───── DOCUMENT SEGMENT

# Behavior

*The behavioral firewall. Every `/execute` request is scored against the agent's rolling baseline at stage 5 of the gateway pipeline. If the request looks like the agent doing what it usually does, the score is low. If it looks like the agent doing something new, expensive, or out-of-character, the score is high and the Decision Engine takes that into account.*

## Business purpose

Static rules — "no DROP TABLE", "no `rm -rf`" — catch the obvious. Behavioral analysis catches the things you didn't think to write a rule for:

* An agent that has read 50 tickets a day for 3 months suddenly reads 5,000 in an hour.
* An agent that has always called `email.send` to corporate domains suddenly calls it to a free webmail address.
* An agent in tenant A starts calling tools in the exact sequence that tenant B's compromised agent did last week.

Behavior runs as a separate service because:

* **It needs its own database.** Baselines are aggregations over months of audit data; mixing those queries into the audit service would degrade audit's write latency.
* **It can be degraded gracefully.** A behavior outage should not block legitimate traffic; the per-tenant `degraded_mode_policy` decides what happens.
* **The scoring math is computationally expensive.** Keeping it out of the gateway's request path means the gateway never blocks waiting for a slow model.

──────────

:: WHAT YOU WILL DO ::
According to the Behavior page, what determines the outcome when the behavior service has an outage?

───── SUPPLIED ENTRIES

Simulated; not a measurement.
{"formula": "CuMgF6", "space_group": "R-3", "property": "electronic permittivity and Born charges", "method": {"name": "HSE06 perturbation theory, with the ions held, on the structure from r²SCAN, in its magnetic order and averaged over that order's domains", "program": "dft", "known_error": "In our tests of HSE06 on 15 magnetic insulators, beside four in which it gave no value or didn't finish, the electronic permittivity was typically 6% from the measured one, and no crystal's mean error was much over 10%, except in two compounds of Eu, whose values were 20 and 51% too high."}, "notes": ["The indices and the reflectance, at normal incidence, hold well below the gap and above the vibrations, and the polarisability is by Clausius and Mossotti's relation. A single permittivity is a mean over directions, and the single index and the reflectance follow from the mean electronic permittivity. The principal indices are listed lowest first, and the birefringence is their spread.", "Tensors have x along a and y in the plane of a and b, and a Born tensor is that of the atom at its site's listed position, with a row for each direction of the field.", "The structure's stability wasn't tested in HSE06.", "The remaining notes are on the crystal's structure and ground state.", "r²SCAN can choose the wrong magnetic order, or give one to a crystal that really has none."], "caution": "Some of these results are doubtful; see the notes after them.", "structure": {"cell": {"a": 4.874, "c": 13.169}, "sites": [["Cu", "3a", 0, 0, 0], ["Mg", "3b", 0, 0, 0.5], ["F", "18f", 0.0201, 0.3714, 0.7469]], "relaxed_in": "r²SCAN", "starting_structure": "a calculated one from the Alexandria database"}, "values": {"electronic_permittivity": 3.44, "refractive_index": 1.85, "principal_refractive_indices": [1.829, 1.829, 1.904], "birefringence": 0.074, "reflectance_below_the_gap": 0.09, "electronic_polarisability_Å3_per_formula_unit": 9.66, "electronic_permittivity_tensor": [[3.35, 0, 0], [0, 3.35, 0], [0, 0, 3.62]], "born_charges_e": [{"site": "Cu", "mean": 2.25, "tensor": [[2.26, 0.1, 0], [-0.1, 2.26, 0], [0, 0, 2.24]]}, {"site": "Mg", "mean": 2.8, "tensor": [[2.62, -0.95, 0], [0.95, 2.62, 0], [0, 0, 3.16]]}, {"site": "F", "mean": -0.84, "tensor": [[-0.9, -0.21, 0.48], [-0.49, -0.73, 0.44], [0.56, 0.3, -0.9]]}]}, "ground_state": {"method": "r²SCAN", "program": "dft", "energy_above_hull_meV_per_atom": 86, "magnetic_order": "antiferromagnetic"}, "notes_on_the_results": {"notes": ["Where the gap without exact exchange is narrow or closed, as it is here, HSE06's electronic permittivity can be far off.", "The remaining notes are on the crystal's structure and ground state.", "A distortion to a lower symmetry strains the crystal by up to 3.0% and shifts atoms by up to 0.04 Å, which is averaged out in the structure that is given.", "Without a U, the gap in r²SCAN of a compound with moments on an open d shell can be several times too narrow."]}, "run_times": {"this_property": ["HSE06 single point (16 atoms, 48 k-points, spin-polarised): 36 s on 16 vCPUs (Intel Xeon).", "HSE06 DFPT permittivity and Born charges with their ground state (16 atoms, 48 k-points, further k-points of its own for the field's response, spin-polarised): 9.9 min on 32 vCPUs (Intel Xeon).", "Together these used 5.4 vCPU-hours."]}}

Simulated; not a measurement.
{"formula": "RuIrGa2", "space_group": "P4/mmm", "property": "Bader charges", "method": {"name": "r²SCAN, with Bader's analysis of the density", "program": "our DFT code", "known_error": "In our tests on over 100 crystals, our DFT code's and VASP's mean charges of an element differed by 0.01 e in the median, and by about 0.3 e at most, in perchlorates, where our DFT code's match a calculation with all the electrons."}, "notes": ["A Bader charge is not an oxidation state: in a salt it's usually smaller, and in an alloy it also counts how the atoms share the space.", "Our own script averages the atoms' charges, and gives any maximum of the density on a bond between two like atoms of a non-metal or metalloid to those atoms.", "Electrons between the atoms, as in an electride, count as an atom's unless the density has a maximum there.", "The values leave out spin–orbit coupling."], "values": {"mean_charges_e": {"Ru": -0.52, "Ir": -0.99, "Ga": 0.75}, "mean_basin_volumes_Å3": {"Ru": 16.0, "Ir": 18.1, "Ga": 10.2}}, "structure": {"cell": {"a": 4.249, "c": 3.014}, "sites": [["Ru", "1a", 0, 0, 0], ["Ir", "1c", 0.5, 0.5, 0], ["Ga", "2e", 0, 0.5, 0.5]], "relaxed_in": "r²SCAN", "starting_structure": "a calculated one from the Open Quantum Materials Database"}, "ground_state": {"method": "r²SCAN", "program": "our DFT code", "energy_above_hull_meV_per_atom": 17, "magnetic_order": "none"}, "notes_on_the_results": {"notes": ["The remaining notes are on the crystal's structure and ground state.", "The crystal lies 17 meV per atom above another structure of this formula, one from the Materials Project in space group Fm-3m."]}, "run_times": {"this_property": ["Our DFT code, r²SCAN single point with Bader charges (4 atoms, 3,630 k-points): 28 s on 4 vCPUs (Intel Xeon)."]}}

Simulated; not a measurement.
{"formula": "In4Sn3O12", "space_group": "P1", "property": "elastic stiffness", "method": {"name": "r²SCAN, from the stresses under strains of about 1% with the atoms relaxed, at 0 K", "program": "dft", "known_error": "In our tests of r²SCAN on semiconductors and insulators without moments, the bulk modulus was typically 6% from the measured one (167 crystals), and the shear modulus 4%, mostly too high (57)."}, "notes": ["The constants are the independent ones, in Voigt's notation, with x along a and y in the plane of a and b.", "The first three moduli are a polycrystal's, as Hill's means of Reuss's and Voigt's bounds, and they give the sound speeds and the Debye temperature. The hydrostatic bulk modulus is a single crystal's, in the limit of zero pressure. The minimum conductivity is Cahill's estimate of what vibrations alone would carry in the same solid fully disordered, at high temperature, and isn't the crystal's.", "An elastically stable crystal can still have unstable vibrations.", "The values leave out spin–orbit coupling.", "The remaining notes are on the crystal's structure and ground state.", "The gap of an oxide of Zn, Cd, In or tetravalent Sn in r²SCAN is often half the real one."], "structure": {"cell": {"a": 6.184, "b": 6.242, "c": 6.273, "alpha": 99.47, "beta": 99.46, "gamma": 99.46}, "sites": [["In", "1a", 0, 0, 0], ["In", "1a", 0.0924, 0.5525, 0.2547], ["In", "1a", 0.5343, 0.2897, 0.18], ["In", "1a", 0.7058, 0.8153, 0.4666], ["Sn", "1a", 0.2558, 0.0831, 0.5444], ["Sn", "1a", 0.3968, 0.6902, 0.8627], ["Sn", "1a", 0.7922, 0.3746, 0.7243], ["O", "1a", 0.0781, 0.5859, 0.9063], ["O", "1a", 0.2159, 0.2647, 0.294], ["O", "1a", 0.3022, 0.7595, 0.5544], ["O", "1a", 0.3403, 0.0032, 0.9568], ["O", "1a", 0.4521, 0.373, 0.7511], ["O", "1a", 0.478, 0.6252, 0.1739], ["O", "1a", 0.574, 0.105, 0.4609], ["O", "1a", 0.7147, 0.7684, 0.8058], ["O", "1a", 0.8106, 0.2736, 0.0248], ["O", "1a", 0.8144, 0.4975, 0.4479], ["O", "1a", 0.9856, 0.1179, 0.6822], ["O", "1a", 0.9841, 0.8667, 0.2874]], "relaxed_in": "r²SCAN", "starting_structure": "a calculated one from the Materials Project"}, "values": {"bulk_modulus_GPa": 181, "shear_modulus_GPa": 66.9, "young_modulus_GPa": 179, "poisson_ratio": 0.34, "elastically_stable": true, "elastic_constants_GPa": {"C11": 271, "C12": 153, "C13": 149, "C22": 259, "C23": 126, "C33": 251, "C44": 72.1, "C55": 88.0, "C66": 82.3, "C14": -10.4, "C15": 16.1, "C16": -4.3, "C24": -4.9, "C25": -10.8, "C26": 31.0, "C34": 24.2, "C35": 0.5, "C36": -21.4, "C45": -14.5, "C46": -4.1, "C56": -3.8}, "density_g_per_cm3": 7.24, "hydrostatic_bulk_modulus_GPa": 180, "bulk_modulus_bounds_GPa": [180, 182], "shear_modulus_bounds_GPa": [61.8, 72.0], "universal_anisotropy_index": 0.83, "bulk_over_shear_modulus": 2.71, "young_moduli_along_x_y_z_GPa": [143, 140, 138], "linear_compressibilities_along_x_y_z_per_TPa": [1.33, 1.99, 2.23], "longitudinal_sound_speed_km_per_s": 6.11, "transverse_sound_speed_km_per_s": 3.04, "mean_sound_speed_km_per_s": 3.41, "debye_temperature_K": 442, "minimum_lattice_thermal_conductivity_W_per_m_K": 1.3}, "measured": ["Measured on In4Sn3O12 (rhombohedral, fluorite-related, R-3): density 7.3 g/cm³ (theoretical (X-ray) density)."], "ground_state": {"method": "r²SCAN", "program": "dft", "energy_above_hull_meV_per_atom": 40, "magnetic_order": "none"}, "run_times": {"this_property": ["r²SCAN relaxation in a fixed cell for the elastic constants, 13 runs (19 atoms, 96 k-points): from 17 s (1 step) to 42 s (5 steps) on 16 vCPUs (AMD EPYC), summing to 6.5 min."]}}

──────────

:: WORKED SOLUTION ::
The per-tenant `degraded_mode_policy`.